_READING TEXT_:
|---|

Sunday, December 27, 2009

Star Remnants Retain 'Memory' of Explosions (SPACE.com)

Like the
smoke left in the sky after a round of fireworks, debris remaining in the wake
of a supernova could reveal exactly how that star exploded even though hundreds
or thousands of years have passed.





That's what
scientists have determined from images of such leftovers taken by NASA's Chandra
X-ray Observatory.





"It's
almost like the supernova remnants have a 'memory' of the original explosion,"
said lead researcher Laura Lopez of the University of California at Santa Cruz. "This is the first time anyone has systematically compared the shape of
these remnants in X-rays in this way."





Astronomers
sort supernovas
into categories based on properties in the optical spectrum within days of the
star exploding. Such properties label a supernova in two main ways: Type Ia, meaning the progenitor was a binary star system in which one star accumulated
matter from its neighbor until a runaway nuclear reaction ignited; or a Type
II, which occurs when a very massive, young star collapses onto itself before
exploding.





Since
observed remnants of supernovas are leftovers from star
explosions that occurred long ago, other methods are needed to accurately
classify the original supernovas.





"In
the last 300 years we have not observed a supernova go off in the Milky
Way," Lopez told SPACE.com. "And so all of the ones we've observed
directly in the last 30 or 50 years are in other galaxies. The ones we know in
our galaxy are only from remnants."





Lopez and
her colleagues looked at supernova remnants in the Milky Way and a neighboring
galaxy, the Large Magellanic Cloud. Results showed that Type Ia supernovas left
behind relatively symmetric, circular remnants, while debris from Type II
supernovas was distinctly more asymmetric.





When the
stellar guts spew out into space, they also heat up the interstellar medium nearby,
and so Lopez thinks the symmetry could tell astronomers something about
that medium.





"It
seems that Type Ia supernovas probably go off in a very low-density medium that's
very homogenous whereas core-collapse supernovas probably go off in a very
dense environment that is not uniform," Lopez said.

|---|

According to the article on supernova remnants, which neighboring galaxy did Lopez and her colleagues look at in addition to the Milky Way?

_RECORDS SHOWN_:
|---|

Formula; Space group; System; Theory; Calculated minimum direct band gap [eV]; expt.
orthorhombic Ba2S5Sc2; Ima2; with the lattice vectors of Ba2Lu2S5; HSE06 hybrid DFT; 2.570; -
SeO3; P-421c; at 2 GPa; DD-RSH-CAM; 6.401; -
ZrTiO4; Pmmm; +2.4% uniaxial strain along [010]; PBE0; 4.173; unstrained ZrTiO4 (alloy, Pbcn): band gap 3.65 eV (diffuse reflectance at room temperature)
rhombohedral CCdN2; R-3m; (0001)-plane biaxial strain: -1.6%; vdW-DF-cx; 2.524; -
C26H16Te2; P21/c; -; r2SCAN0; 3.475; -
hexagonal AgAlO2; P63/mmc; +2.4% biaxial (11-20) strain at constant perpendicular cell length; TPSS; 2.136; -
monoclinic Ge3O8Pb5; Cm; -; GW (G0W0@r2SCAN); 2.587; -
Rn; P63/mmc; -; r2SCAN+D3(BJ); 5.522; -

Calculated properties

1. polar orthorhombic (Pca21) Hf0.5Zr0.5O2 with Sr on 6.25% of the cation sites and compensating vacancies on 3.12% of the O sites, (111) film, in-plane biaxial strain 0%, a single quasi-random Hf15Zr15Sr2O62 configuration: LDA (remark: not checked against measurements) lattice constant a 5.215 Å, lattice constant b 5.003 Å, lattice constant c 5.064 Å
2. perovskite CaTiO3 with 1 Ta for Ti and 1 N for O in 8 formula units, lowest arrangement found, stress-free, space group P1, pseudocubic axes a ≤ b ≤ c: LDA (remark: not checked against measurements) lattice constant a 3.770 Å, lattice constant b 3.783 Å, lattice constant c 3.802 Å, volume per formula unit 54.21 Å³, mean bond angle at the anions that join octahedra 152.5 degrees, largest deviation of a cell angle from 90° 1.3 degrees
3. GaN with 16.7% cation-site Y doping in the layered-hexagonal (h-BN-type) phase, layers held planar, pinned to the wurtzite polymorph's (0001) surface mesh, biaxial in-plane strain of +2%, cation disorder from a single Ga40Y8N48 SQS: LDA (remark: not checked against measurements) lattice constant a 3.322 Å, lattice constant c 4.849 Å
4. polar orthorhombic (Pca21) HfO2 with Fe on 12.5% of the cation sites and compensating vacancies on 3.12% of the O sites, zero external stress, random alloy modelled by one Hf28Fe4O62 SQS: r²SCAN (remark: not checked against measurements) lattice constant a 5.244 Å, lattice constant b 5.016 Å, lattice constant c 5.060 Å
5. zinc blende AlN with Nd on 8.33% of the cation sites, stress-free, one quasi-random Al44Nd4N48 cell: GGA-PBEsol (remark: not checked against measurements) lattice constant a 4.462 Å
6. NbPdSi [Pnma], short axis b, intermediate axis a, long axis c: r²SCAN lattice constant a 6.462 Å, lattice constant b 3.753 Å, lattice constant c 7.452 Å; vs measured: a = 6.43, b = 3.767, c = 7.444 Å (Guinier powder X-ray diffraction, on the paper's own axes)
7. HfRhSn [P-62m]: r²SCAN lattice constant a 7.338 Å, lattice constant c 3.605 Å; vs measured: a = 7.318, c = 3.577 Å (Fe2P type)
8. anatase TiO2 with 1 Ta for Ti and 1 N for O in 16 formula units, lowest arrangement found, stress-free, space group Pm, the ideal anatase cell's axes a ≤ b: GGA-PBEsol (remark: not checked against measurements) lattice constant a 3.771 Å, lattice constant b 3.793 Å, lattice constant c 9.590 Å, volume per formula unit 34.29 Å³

|---|

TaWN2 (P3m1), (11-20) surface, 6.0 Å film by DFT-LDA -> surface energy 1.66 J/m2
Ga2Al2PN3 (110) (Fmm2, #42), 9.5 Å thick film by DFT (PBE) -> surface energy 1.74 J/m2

|---|

_RESULT BELOW_:
The Large Magellanic Cloud.